1. Joint for a balanced arm support, comprising:
- a first leg (1), rotatably connected to;
- a second leg (2), about an axis of rotation (3);
- at least one balancing force exerting element (4), characterized in that the balancing force exerting element further comprises at least one damper, wherein said damper is configured for damping the rotation about the axis of rotation of said first leg with respect to said second leg.
2. Joint according to claim 1, wherein the balancing force exerting element is;
∘ coupled to the first leg at a first engaging point (5); and
∘ coupled to the second leg, at a second engaging point (6); arranged for exerting a balancing force in a direction from the first engaging point (5) to the second engaging point (6).

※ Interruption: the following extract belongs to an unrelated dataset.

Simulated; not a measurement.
{"formula": "Nb5Zn", "space_group": "Cmmm", "property": "relaxed structure and formation energy", "method": {"name": "r²SCAN", "program": "dft", "known_error": "On alloys and other crystals with few anions or none in our tests, it missed measured formation enthalpies by 0.05 eV per atom and volumes by 1.5% on average. Its competing phases and elements may have used any of our builds. Put on one zero, their energies agreed within 0.13 meV per atom in nine of ten, but about one magnetic run in fifty ended in another state."}, "notes": ["A learned potential took the relaxation's first steps, and DFT finished it. No distortion of lower symmetry was looked for, except any that an order of spins or orbitals brings, so the crystal may be unstable against one.", "The hull is built from a list of measured and predicted phases of these elements, in the same method. Most of those were relaxed by a learned potential and then loosely by DFT, which in a few left the potential's cell as it was.", "In our tests the cohesive energies of 22 transition metals missed by 0.4 eV per atom on average, and a compound carries its elements' errors in proportion.", "The states at the Fermi level are averaged over about 0.1 eV.", "A label such as Nb1 counts that element's sites, in the structure's order.", "The formation energy is relative to bcc Nb and hcp Zn."], "values": {"formation_energy_eV_per_atom": -0.011, "energy_above_hull_meV_per_atom": 52, "cohesive_energy_eV_per_atom": 5.62, "band_gap_eV": 0.0, "states_at_fermi_level_per_eV_per_atom": 0.98, "unenhanced_sommerfeld_coefficient_mJ_per_K2_per_mol_of_atoms": 2.31, "density_g_per_cm3": 8.45, "volume_Å3_per_atom": 17.35, "magnetic_order": "none", "dimensions_of_bonding": 3, "is_polar": false, "nearest_neighbours_Å": {"Nb–Nb": 2.76, "Nb–Zn": 2.83}, "neighbours": {"Nb1": "10 Nb (4 at 2.76, 4 at 3.19 and 2 at 3.43 Å) and 4 Zn at 2.83 Å", "Nb2": "12 Nb at 2.83 to 3.43 Å and 2 Zn at 2.84 Å", "Nb3": "12 Nb (8 at 2.76 to 2.88 and 4 at 3.30 to 3.43 Å) and 2 Zn at 3.12 Å", "Zn": "12 Nb (4 at 2.83, 4 at 2.84 and 4 at 3.12 Å)"}, "shortest_distances_of_other_pairs_Å": {"Zn–Zn": 3.43}, "lowest_mixture_of_other_formulas": [{"formula": "Nb", "share_of_atoms": 0.691}, {"formula": "Nb6Zn7", "space_group": "R-3m", "share_of_atoms": 0.309, "formation_energy_eV_per_atom": -0.204, "structure_is_from": "the Materials Project"}], "energy_above_that_mixture_meV_per_atom": 52}, "structure": {"cell": {"a": 4.497, "b": 13.507, "c": 3.428}, "sites": [["Nb", "2a", 0, 0, 0], ["Nb", "4i", 0, 0.3322, 0], ["Nb", "4j", 0, 0.1606, 0.5], ["Zn", "2c", 0.5, 0, 0.5]], "relaxed_in": "r²SCAN", "before_relaxation": {"source": "a calculated one from the Alexandria database", "space_group": "Cmmm", "cell": {"a": 4.527, "b": 13.666, "c": 3.43}, "sites": [["Nb", "2a", 0, 0, 0], ["Nb", "4i", 0, 0.3323, 0], ["Nb", "4j", 0, 0.1612, 0.5], ["Zn", "2c", 0.5, 0, 0.5]]}}, "notes_on_the_results": {"notes": ["Another structure of this formula, one from Alexandria in space group P4/mmm, lies 20 meV per atom below the crystal. That structure has a formation energy of −0.032 eV per atom and 17.3 Å³ per atom, and is listed with 6 atoms in its primitive cell. On its own mesh of k-points, that structure's gap is zero in r²SCAN.", "No lower state came from starting with parallel or opposed spins."]}, "run_times": {"relaxation_and_ground_state": ["The learned potential PET-MAD, first guess at the structure, which DFT may not use (6 atoms): 18 s on 4 vCPUs (AMD EPYC).", "r²SCAN single point, 11 runs (6 atoms): from 6 s (105 k-points, spin-polarised) to 14 s (320 k-points, spin-polarised, light settings) on 4 vCPUs, summing to 1.9 min.", "r²SCAN relaxation (6 atoms, 384 k-points, 5 steps): 15 s on 4 vCPUs (Intel Xeon).", "r²SCAN relaxation (6 atoms, 864 k-points, 5 steps): 8 s on 16 vCPUs (AMD EPYC).", "r²SCAN single point with band energies (6 atoms, 384 k-points, bands at 358 k-points): 9 s on 16 vCPUs (Intel Xeon).", "Together these used 14 vCPU-minutes."]}}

3. Joint according to claim 2, wherein the second engaging point is movable along a path
(7) on the second leg (2) for adjusting the distance from the second engaging point
(6) to the axis of rotation (3) and therewith the torque delivered by the balancing
force;
4. Joint according to any of the preceding claims, wherein the force exerting element
comprises at least one spring, for exerting a force in the direction of the second
engaging point.
5. Joint according to claim 4, wherein the spring has a spring constant between 15 and
20 N/mm.
6. Joint according to any of the preceding claims, wherein the damper is configured for
damping impact speeds between 0.05 m/s and 0.9 m/s, and preferably between 0.1 m/s
and 0.5 m/s, wherein said speed has a maximum shock energy of 15 J, and preferably
of 10 J.
7. Joint according to any of the preceding claims, wherein the damper is attached at
a location distal to the balancing force exerting element.
8. Joint according to any of the preceding claims, wherein the damper is attached to
the balancing force exerting element.
9. Arm support comprising a joint according to any of claims 1-8.
10. Wheelchair or other frame comprising an arm support according to claim 9.